#### [TASK BRIEF]
Take the records below and retype them line by line, from the first line through the one containing "measurements | 16.42 |"; stop there.

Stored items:
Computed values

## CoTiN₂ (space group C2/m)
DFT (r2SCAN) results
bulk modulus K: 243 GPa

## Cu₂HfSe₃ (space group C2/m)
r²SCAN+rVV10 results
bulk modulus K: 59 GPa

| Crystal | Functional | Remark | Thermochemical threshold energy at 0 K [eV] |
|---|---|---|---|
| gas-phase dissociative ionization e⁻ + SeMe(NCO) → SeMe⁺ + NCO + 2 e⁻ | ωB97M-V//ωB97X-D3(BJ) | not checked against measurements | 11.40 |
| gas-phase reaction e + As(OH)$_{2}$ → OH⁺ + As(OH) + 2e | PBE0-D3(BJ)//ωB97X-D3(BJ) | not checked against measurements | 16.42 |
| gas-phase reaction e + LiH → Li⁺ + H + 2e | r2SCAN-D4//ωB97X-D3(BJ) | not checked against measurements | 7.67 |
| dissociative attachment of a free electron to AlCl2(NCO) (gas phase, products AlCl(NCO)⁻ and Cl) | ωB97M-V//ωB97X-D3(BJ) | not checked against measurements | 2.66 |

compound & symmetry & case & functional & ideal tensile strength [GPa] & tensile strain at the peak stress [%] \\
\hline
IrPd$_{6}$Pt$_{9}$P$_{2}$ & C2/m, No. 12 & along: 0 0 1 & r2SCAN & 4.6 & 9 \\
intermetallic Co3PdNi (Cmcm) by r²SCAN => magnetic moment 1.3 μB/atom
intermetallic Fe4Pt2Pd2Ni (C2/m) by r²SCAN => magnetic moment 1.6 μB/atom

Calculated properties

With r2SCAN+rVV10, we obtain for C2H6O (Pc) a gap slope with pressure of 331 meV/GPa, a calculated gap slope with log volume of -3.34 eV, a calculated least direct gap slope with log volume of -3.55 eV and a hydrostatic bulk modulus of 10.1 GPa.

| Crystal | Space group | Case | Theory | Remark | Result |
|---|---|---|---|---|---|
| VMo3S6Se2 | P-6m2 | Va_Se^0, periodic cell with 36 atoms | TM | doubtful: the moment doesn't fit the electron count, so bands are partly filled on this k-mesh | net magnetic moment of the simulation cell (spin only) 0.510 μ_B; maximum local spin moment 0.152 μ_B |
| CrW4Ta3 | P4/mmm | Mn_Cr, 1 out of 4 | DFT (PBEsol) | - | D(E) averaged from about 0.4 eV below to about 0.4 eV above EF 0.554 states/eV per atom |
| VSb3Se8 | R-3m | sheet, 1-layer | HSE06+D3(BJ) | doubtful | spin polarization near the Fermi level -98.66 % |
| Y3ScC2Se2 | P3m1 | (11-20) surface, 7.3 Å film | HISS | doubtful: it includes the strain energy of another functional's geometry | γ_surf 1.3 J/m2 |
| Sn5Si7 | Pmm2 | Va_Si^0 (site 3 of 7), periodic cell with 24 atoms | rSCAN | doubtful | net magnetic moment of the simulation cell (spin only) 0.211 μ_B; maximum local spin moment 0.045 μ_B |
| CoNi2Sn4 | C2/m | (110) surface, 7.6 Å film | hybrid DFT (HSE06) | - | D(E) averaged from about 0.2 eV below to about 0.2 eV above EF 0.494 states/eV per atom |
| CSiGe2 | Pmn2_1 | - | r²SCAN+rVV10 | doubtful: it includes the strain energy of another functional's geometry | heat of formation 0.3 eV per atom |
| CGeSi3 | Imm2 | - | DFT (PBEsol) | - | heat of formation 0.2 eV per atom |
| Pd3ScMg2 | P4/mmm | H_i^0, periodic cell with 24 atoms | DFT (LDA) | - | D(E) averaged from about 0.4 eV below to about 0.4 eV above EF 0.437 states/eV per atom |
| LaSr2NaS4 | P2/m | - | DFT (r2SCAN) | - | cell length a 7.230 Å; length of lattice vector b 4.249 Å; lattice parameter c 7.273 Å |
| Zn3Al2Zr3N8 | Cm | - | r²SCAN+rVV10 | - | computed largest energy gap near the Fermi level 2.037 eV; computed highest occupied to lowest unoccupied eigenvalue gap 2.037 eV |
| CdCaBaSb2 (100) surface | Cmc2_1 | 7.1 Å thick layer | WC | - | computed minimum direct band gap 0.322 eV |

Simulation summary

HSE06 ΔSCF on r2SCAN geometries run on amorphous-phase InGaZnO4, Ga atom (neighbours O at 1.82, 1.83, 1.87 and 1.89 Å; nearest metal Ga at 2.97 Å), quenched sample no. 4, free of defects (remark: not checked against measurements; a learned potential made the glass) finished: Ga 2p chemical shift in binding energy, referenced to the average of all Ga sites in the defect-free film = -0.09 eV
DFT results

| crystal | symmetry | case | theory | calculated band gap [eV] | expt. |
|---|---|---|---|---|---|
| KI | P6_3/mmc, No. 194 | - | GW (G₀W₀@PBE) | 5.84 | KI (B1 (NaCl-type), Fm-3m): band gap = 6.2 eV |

#### [YOUR RESPONSE]
Computed values

## CoTiN₂ (space group C2/m)
DFT (r2SCAN) results
bulk modulus K: 243 GPa

## Cu₂HfSe₃ (space group C2/m)
r²SCAN+rVV10 results
bulk modulus K: 59 GPa

| Crystal | Functional | Remark | Thermochemical threshold energy at 0 K [eV] |
|---|---|---|---|
| gas-phase dissociative ionization e⁻ + SeMe(NCO) → SeMe⁺ + NCO + 2 e⁻ | ωB97M-V//ωB97X-D3(BJ) | not checked against measurements | 11.40 |
| gas-phase reaction e + As(OH)$_{2}$ → OH⁺ + As(OH) + 2e | PBE0-D3(BJ)//ωB97X-D3(BJ) | not checked against measurements | 16.42 |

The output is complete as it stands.